Please list the universities named in the text about fossil fuel divestment below, comments included. Give each one once, in its short form and in order of first mention.

[Opening Passage to read section]

It complicates the process of completing my PhD dissertation, but there has been highly encouraging movement from administrations targeted by fossil fuel divestment campaigns. While McGill has again said no, Concordia and UBC have pledged to go beyond their prior partial commitments and entirely divest from fossil fuels:
- Concordia University Foundation to divest and aim for 100% sustainable investments by 2025
- UBC board declares climate emergency and will examine how to fully divest from fossil fuel companies
The movement has generally had a hard time in Canada, perhaps because of the size and influence of the fossil fuel industry.
I’m working this week on finishing my NVivo coding of interviews, then moving on next week to finishing the literature review. Spending the rest of the month working on a finalized and complete manuscript, I will need to make sure to mention new developments without expressing false confidence about my ability to explain something which happened so recently and which I don’t have independent data about.
That is very exciting and promising and you were very much involved and part of this paradigm shift. Well done!
I will be very interested in reading subsequent accounts and analyses of the recent policy changes at UBC, Concordia, and SFU.
I feel like it’s probably factors exogenous to the campaigns which explain it, though their persistence has been a necessary factor. We’re definitely seeing a change in the narrative about climate change and investment as the ideas present from the beginning of the CFFD movement in 2012 permeate into institutions and the public discourse.
MAJOR DIVESTMENT WIN!

[Closing Passage to read section]
[Opening Extracted data section]

Calculated properties

Crystal; Space group; System; expt.; Method; Remark; Result
Tl2AlGaSe4; I-42m, no. 121; -; -; PBEsol+D3; -; conduction-band effective mass 0.30 m₀
MnFe8Co3Ni4; P4mm, no. 99; Ge-on-Ni substitution (site 4 of 4), 12.5% Ge; -; DFT-r2SCAN; -; "DOS within ~0.4 eV of EF 0.752 states/eV per atom; spin polarization around the Fermi energy -45.61 %; total magnetization of the cell 63.08 μB; largest atomic spin magnetic moment 2.964 μB"
MgBeSn2As4(100); I-4, no. 82; 14.4 Å film; -; vdW-DF2; -; CBM depth below vacuum 4.09 eV
TiMnTe4; P-3m1, no. 164; Bi-on-Ti substitution, 1 in 4; -; DFT-r2SCAN; -; "DOS within ~0.4 eV of EF 0.374 states/eV per atom; spin polarization around the Fermi energy 30.48 %; total magnetization of the cell 11.68 μB; largest atomic spin magnetic moment 3.730 μB"
Rb2MgZn2Se4(010); C2/m, no. 12; 6.0 Å film; -; DFT-PBEsol; -; CBM depth below vacuum 2.98 eV
Ag2Te3(010); Immm, no. 71; 4.3 Å film; -; HISS; doubtful: it includes the strain energy of another functional's geometry; specific surface energy 0.44 J m-2
Au5Ag4In3; Cm, no. 8; neutral Au antisite on the Ag site (next to 3 Ag, 6 Au and 3 In), 36-atom cell; -; DFT-PBEsol; doubtful; DOS within ~0.4 eV of EF 0.264 states/eV per atom
Zr4RuAlC2(11-20); P-6m2, no. 187; 4.9 Å film; -; r2SCAN+SOC; -; DOS within ~0.2 eV of EF 0.807 states/eV per atom
CsAg2Cl3; Cmcm, no. 63; -; -; SevenNet-l3i5 (machine-learned potential); -; compression modulus 8 GPa
seligmannite (CuPbAsS3); -; -; band gap 1.31 eV (orthorhombic); r2SCAN0; -; "calculated widest band gap in the vicinity of the Fermi level 2.587 eV; calculated occupied-unoccupied gap 2.587 eV"
HfZrAg(110); I4mm, no. 107; 4.5 Å film; -; rev-vdW-DF2; doubtful: it includes the strain energy of another functional's geometry; specific surface energy 1.88 J m-2
FePt2Au(11-20); R-3m, no. 166; 4.1 Å film; -; DFT-HSE06; doubtful: it includes the strain energy of another functional's geometry; specific surface energy 1.65 J m-2
MgZnLa2Sn2; Immm, no. 71; -; -; DFT-r2SCAN; -; mean atomic volume 27.7 Å3/atom
Zr4Ag(110); I4/m, no. 87; 5.0 Å film; -; DFT-r2SCAN; -; specific surface energy 2.11 J m-2
TaCo2Te3; P2_1/m, no. 11; nanosheet, 2 layers; -; SOGGA; -; magnetization M 0.35 μB/atom
FePt4Pd; P4/mmm; (110) surface, 5.8 Å film; -; vdW-DF2; -; work function 5.30 eV
stannite Cu2ZnGeSe4; -; Sb-on-Zn substitution, 1 in 4; -; LAK; doubtful: it includes the strain energy of another functional's geometry; substitution energy E_sub 3.02 eV
V2Ir3Pt3; P-6m2, no. 187; Fe-on-vanadium substitution (site 2 of 2), 1 in 6; -; DFT-r2SCAN; -; "unit cell dimension a 5.478 Å; cell parameter along the c axis 4.386 Å; doped-site bond distance d_avg, averaged over the 12 nearest neighbours 2.731 Å; atomic volume change ΔΩ/Ω0 0.177 %"
B2 YIn; Pm-3m, no. 221; Ta-on-Y substitution, 1 in 16; -; DFT-PBEsol; -; DOS within ~0.4 eV of EF 0.673 states/eV per atom
LaN2; Fm-3m; (110) surface, 8.1 Å film; -; MS-PBEl; doubtful: it includes the strain energy of another functional's geometry; specific surface energy -2.09 J m-2
In3GaN2As2; Cm; neutral H interstitial, 48-atom cell; -; DFT-r2SCAN; -; max. displacement of host atoms 0.760 Å
ScCoCuSn; F-43m; neutral Co-on-Cu antisite, 32-atom cell; -; DFT-r2SCAN; doubtful: the cells may differ in a second way, such as a distortion that only some of them made, so their differences needn't come from the stated change; DOS within ~0.4 eV of EF 0.472 states/eV per atom
CoNi2Se4(010); C2/m, no. 12; 3.6 Å film; -; DFT-HSE06; -; calculated energy gap 0.00 eV
GdBiO4; P2_1/c, no. 14; -; -; DFT-PBEsol; -; Debye temperature from elastic constants 361.1 K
PuRu3B2 (P6/mmm) / PBEsol / net magnetic moment μ: 0.68 Bohr magnetons per atom
PbHg2Se2Te (Immm), at the lattice parameters of PbCd2Se2Te / HSE06 / computed band gap: 0.00 eV
ordered MgTiIrIn0.5Al0.5 (P-4m2), biaxially strained by +1% in the (001) plane, cell otherwise fixed / LAK / strong-absorption onset (α = 10 μm⁻¹): 1.569 eV / optical reflectivity at a wavelength of 589 nm: 57.46 % / n at 589 nm: 5.699 / imaginary refractive index (589 nm): 2.952 / n at 193 nm: 1.491 / imaginary refractive index (193 nm): 2.231
CdIrF6 (R-3), on the lattice of HgIrF6 / PBEsol / elastic tensor component C13: 21.15 GPa / elastic tensor component C33: 56.30 GPa / elastic tensor component C44: 24.09 GPa / largest atomic spin magnetic moment: 0.555 μ_B / VRH Poisson's ratio: 0.242 / longitudinal wave velocity of the polycrystalline aggregate: 2.562 km/s
CaCrH6 (R-3) / PBEsol / volume per atom: 7.7 Å³/atom
AcAgTeO6 (P312) / SevenNet-l3i5 (machine-learned potential) / elastic tensor component C44: 47.08 GPa / VRH Poisson's ratio: 0.369 / longitudinal wave velocity of the polycrystalline aggregate: 4.622 km/s / transverse acoustic velocity v_T in polycrystalline form: 2.106 km/s / Θ_D (elastic): 285.1 K
Nb3C2N (Immm) / PET-OMAD-S (machine-learned potential) / B_0: 285 GPa
Ag2B2S2TeSe (C2) / HSE06 / ΔH_f: -0.17 eV atom⁻¹
Tl2GeSe3 (P-1), (001)-plane biaxial strain: -0.75% / r2SCAN / hole effective mass (harmonic mean over directions): 0.669 mₑ / strain energy: 0.421 meV atom⁻¹ / average in-plane stress (tensile positive): -0.224 GPa
Ir3Pt2Ag (Cm) / GAM (remark: doubtful: it includes the strain energy of another functional's geometry) / ΔH_f: 0.21 eV atom⁻¹
EuCa2Sn4 (Immm) / HSE06 / ΔH_f: -0.57 eV atom⁻¹
NbWCN (P3m1), at 12 GPa / PBEsol / density of electronic states g(E) within roughly 0.2 eV on either side of the Fermi level: 0.445 states/eV per atom
CsAgCdTe2 (I-4m2) / r2SCAN / hole effective mass (harmonic mean over directions): 0.477 mₑ / optical transition energy (median): 4.716 eV
Co6BGa2 (P-62m), ferromagnetic order / r2SCAN (remark: doubtful) / ΔH_f: -0.09 eV atom⁻¹
TaPt3 (Pmmn) / r2SCAN / density of electronic states g(E) within roughly 0.4 eV on either side of the Fermi level: 0.503 states/eV per atom
YBrClI (P-1), -0.5% uniaxial strain parallel to [010] / MACE-MPA-0+D3(BJ) (machine-learned potential) / strain energy: 0.122 meV atom⁻¹ / tension-positive uniaxial stress: -0.250 GPa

Q: What does WC give for an atomically thin sheet of C (untwisted bilayer, C facing a hollow of the other layer)?
A: The work function φ is 4.35 eV.

Task: estimate the LDA result for a sheet of NbNI (two layers, turned 180°, I over N).
Answer: work function φ 3.94 eV

Q: What does PBE give for an atomically thin sheet of SnSeTe (two monolayers stacked with a 180° twist, tellurium above tellurium) (remark: doubtful)?
A: The work function φ is 5.53 eV.

Q: What does r²SCAN give for an atomically thin sheet of TaS2 (untwisted bilayer, S facing a hollow of the other layer)?
A: The work function φ is 6.08 eV.

Q: What does LDA give for an atomically thin sheet of ZrCl (parallel bilayer, Cl-on-Zr stacking)?
A: The work function φ is 4.06 eV.

Q: What does PBE give for an atomically thin sheet of HfSeTe (180°-twisted bilayer, Te-on-Hf stacking) (remark: doubtful)?
A: The work function φ is 4.85 eV.

Q: What does LDA+U give for an atomically thin sheet of Cr2Se2Te (remark: doubtful)?
A: The work function φ is 5.81 eV.

Q: What does LDA give for a sheet of Ge2SbScSe5 (two layers, parallel, Se over Sb) (remark: doubtful)?
A: The work function φ is 4.05 eV.

Q: What does rev-vdW-DF2 give for an atomically thin sheet of CoO2 (parallel bilayer, O-on-Co stacking)?
A: The work function φ is 7.94 eV.

Q: What does LDA give for an atomically thin sheet of SrPbPI (parallel bilayer, Pb-on-Sr stacking) (remark: doubtful)?
A: The work function φ is 6.14 eV.

Task: estimate the LDA result for an atomically thin sheet of Ti2Te2P (180°-twisted bilayer, Te-on-P stacking).
Answer: work function φ 5.20 eV

Q: What does PBE+D3(BJ) give for an atomically thin sheet of TaSSe (180°-twisted bilayer, Se-on-S stacking) (remark: doubtful)?
A: The work function φ is 5.71 eV.

Q: What does LAK give for a sheet of SnSiCS (two layers, turned 180°, Sn over Sn) (remark: doubtful)?
A: The work function φ is 3.41 eV.

Q: What does PBEsol give for an atomically thin sheet of HfSTe (parallel bilayer, Te-on-S stacking) (remark: doubtful)?
A: The work function φ is 4.93 eV.

Task: estimate the r²SCAN result for an atomically thin sheet of NbS2 (180°-twisted bilayer, S-on-Nb stacking).
Answer: work function φ 5.47 eV

Q: What does rVV10 give for an atomically thin sheet of In2Te3 (bilayer, parallel stacking, Te over Te)?
A: The work function φ is 5.37 eV.

Q: What does PBE+D3(BJ) give for an atomically thin sheet of MoSTe (180°-twisted bilayer, Te-on-S stacking) (remark: doubtful)?
A: The work function φ is 5.92 eV.

Q: What does LDA give for an atomically thin sheet of CrPCl (parallel bilayer, P-on-Cl stacking) (remark: doubtful)?
A: The work function φ is 6.31 eV.

Q: What does HSE06 give for an atomically thin sheet of GeSb2Te4 (two monolayers stacked with a 180° twist, tellurium above tellurium) (remark: doubtful: the step to a band edge, which was taken from another method's bands, may not hold here)?
A: The work function φ is 4.14 eV.

Q: What does PBE give for a sheet of WSTe (two layers, parallel, S over Te) (remark: doubtful)?
A: The work function φ is 3.06 eV.

Task: estimate the PBE+D3(BJ) result for an atomically thin sheet of VTeSe (parallel bilayer, Se-on-Te stacking) (remark: doubtful).
Answer: work function φ 4.76 eV

Q: What does LDA give for an atomically thin sheet of B2CTe (two monolayers stacked with a 180° twist, boron above boron) (remark: doubtful)?
A: The work function φ is 3.17 eV.

Task: estimate the PBEsol result for an atomically thin sheet of TaSTe (remark: doubtful).
Answer: work function φ 4.21 eV

Task: estimate the PBE+D3(BJ) result for an atomically thin sheet of HfTe2 (180°-twisted bilayer, Te-on-Hf stacking).
Answer: work function φ 4.75 eV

ZrS2 (zirconium disulphide) (space group R-3m), sheet, 5-layer-thick film by MS2 → theoretical band gap E_g 1.34 eV [experimental value: bulk ZrS2 (P-3m1): band gap = 1.78 eV (single crystal, optical absorption)]
InSiTe3 (space group P-31m) by PBEsol+D3(BJ) → theoretical band gap E_g 0.46 eV
ZrTiTe4 (space group C2/m), sheet, 2-layer-thick film by rev-vdW-DF2 → theoretical band gap E_g 0.00 eV
FeRh4Si2(10-11) (space group R-3m), thickness t = 3.5 Å by hybrid DFT (HSE06) → theoretical band gap E_g 0.00 eV
ScPb2BiO6(010) (space group P21/c), thickness t = 8.8 Å by hybrid DFT (HSE06) → theoretical band gap E_g 2.36 eV
Ge5As (space group C2/m) by hybrid DFT (HSE06) → theoretical band gap E_g 0.00 eV
InGa2Te4 (space group I-42m), (101) surface, 16.3 Å film by r2SCAN+SOC → theoretical band gap E_g 0.00 eV
V4SnC2Se (space group P-6m2), (11-20) surface, 7.7 Å film by hybrid DFT (HSE06) → theoretical band gap E_g 0.00 eV
UAg2Tl2Se4 (space group C2/m) by DFT (r2SCAN) → theoretical band gap E_g 0.00 eV
FeRhPd(110) (space group P4/nmm), thickness t = 3.8 Å by hybrid DFT (HSE06) → theoretical band gap E_g 0.00 eV
Ti4ZnGeC2 (space group P-6m2) by hybrid DFT (HSE06) → theoretical band gap E_g 0.00 eV
Ca2Pd6Sb3 (space group P-62m), (10-10) surface, 19.7 Å film by r2SCAN+rVV10+SOC → theoretical band gap E_g 0.00 eV
NbS2 (space group R3m), sheet, 1 layer by rVV10 → theoretical band gap E_g 0.00 eV [experimental value: bulk NbS2 (P63/mmc): band gap = 0 eV (a metal, no gap)]
CaMgPt2Al2(10-10) (space group P-3m1), thickness t = 3.8 Å by DFT (LDA) → theoretical band gap E_g 0.00 eV
Hf5CN4(110) (space group C2/m), thickness t = 12.1 Å by DFT (LDA) → theoretical band gap E_g 0.00 eV
Ag2AlTe3(010) (space group Cc), thickness t = 6.6 Å by DFT-PBEsol → theoretical band gap E_g 0.00 eV
Y3ScRh4Te4 (space group P-43m) by hybrid DFT (HSE06) → theoretical band gap E_g 0.99 eV
Nb2CoNi3 (space group P63/mmc), (10-10) surface, 8.2 Å film by hybrid DFT (HSE06) → theoretical band gap E_g 0.00 eV
KLiCu2Br4(001) (space group I222), thickness t = 4.2 Å by DFT-PBEsol → theoretical band gap E_g 2.81 eV
Sc4PdIn3, (110) film, roughly 9 angstroms thick, using the ordered phase's crystallographic axes by DFT (r2SCAN) → theoretical band gap E_g 0.00 eV
Cu2InAlTe4(100) (space group I-4), thickness t = 9.1 Å by HISS+SOC → theoretical band gap E_g 1.85 eV
Zn5S2SeTe2(100) (space group I-4m2), thickness t = 4.0 Å by HISS → theoretical band gap E_g 2.97 eV
SrCa3Pd2Ni2As8 (space group Cm) by DFT (LDA) → theoretical band gap E_g 0.00 eV
Ga3Al2N2P3(010) (space group Cm), thickness t = 5.3 Å by HISS → theoretical band gap E_g 1.81 eV
BaGa2Ge2 (space group I4/mmm) by HSE12s → theoretical band gap E_g 0.00 eV
Ag3CuAl2(110) (space group P4mm), thickness t = 8.6 Å by hybrid DFT (HSE06) → theoretical band gap E_g 0.00 eV
MoGeSi(110) (space group P4/mmm), thickness t = 9.2 Å by DFT (LDA) → theoretical band gap E_g 0.00 eV
CdZn4Se4Te(11-20) (space group R3m), thickness t = 6.1 Å by hybrid DFT (HSE06) → theoretical band gap E_g 2.63 eV
Ba2MgAu6Al(11-20) (space group R-3m), thickness t = 10.3 Å by EV93 → theoretical band gap E_g 0.00 eV
IrIn2 (space group Fm-3m) by r2SCAN+D3(BJ)-ATM+SOC → theoretical band gap E_g 0.00 eV
PdNi5(10-10) (space group P-62m), thickness t = 7.5 Å by DFT-PBEsol → theoretical band gap E_g 0.00 eV
SrPdZnSn2(100) (space group P4/nmm), thickness t = 9.1 Å by rev-vdW-DF2 → theoretical band gap E_g 0.00 eV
LiCaVO4 [I-4] | DFT (r2SCAN) | E_f -2.84 eV/atom
WCo3B4 [#6] | DFT (r2SCAN) | E_f -0.21 eV/atom
Sr2NiN2 [#139] | DFT (r2SCAN) | E_f -0.73 eV/atom
LiRh4Al8 [#139] | DFT (PBE) | E_f -0.68 eV/atom
NaSnP [#186] | hybrid DFT (HSE06) | E_f -0.31 eV/atom
Sr3In2Si3O12 [#230] | DFT (r2SCAN) | E_f -2.90 eV/atom
MgZnMn2O4 [#6] | r2SCAN+U | E_f -2.14 eV/atom
cesium niobate [#99] | r2SCAN+rVV10 | E_f -2.73 eV/atom
HfNiPH [#62] | DFT (PBE) | E_f -0.68 eV/atom
BaGe5 [#74] | DFT (r2SCAN) | E_f -0.19 eV/atom
MnAs2 [#24] | DFT (r2SCAN) | E_f -0.15 eV/atom
Mn2FeCo3Si3 [#38] | DFT (r2SCAN) | E_f -0.38 eV/atom
NaMn2AsO6 [R3] | DFT (r2SCAN) | E_f -1.82 eV/atom
Pa3As4 [#220] | DFT (PBEsol) | E_f -1.04 eV/atom
MnF3 [C2/m] | r2SCAN+U | E_f -2.69 eV/atom [experiment: MnF3 (C2/c): formation enthalpy -1071 kJ/mol, or -2.775 eV/atom (298.15 K)]
ZnBe2Te3 [#44] | r2SCAN+rVV10 | E_f -0.48 eV/atom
PBEsol run on tetragonal ordered AlAs₀.₈Sb₀.₂ (space group #119), uniaxial [001] strain of -0.5% finished: lowest optical phonon at the zone centre (negative if imaginary) = 57.00 cm⁻¹, mean lattice thermal conductivity at 300 K = 32.46 W/(m K), lattice thermal conductivity across the c axis at 300 K = 38.37 W/(m K), mean lattice thermal conductivity at 300 K with a single isotope of each element = 32.68 W/(m K)
r2SCAN run on L12 AgPd₃, under biaxial strain of -2.25% in the (001) plane, other dimensions fixed (remark: doubtful) finished: mean Fermi velocity = 3.259 10⁵ m/s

[HSE] CaBiO2I (Cmcm): calculated E_gap = 3.79 eV
[PBE0] Ge2Sn2SeSTe2 (#6) (remark: doubtful): calculated E_gap = 1.01 eV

DFT results

When CuBS2 (I-42d) is measured, the band gap is 3.61 eV (powder, UV-Vis diffuse reflectance). DD-RSH-CAM gives CuBS2 [P21] a computed smallest direct gap of 2.571 eV. sX-LDA predicts that Sr3GeO [Pnma] (+1.5% (001) biaxial strain, out-of-plane dimension fixed) has a computed smallest direct gap of 0.489 eV. evGW0@r2SCAN predicts that C10H10O4Te2 [P-1] (under 1 GPa) has a computed smallest direct gap of 4.955 eV. rev-vdW-DF2 predicts that PbHgS2 [P21/m] has a computed smallest direct gap of 0.581 eV. GW (G0W0@HSE06) predicts that InAl3BP5 [Cm] has a computed smallest direct gap of 2.127 eV. Experimentally, unstrained Cu2ZnSnSe4 (I-4) has a band gap of 1.0 eV. DFT-HSE06 predicts that kesterite-type Cu2ZnSnSe4 (sheared by +4.5% between the [100] and [001] axes) has a computed smallest direct gap of 0.702 eV. DFT-PBEsol predicts that monoclinic RbCN (under 0.5 GPa) has a computed smallest direct gap of 5.121 eV. PBE0 predicts that AuCd2AlTe4 [I-42m] (on the lattice of AgCd2AlTe4) has a computed smallest direct gap of 1.790 eV. In the lab, Mg2GeO4 (spinel, Fd-3m) shows an optical gap of 5.1 eV (film, spectroscopic ellipsometry). DFT-HSE06 gives Mg2GeO4 [Cmc21] a computed smallest direct gap of 5.466 eV. DFT-HSE06 predicts that Cu4P3S4 [P-1] ((001) plane strained biaxially by -2.4%) has a computed smallest direct gap of 2.275 eV. DFT (LDA) predicts that Li2GeI4 [I4/mmm] has a computed smallest direct gap of 0.934 eV. GW (G0W0@HSE06) predicts that Ba2AsH [P4/nmm] has a computed smallest direct gap of 1.590 eV.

[Closing Extracted data section]

*Response to the task:*
McGill, Concordia, UBC, SFU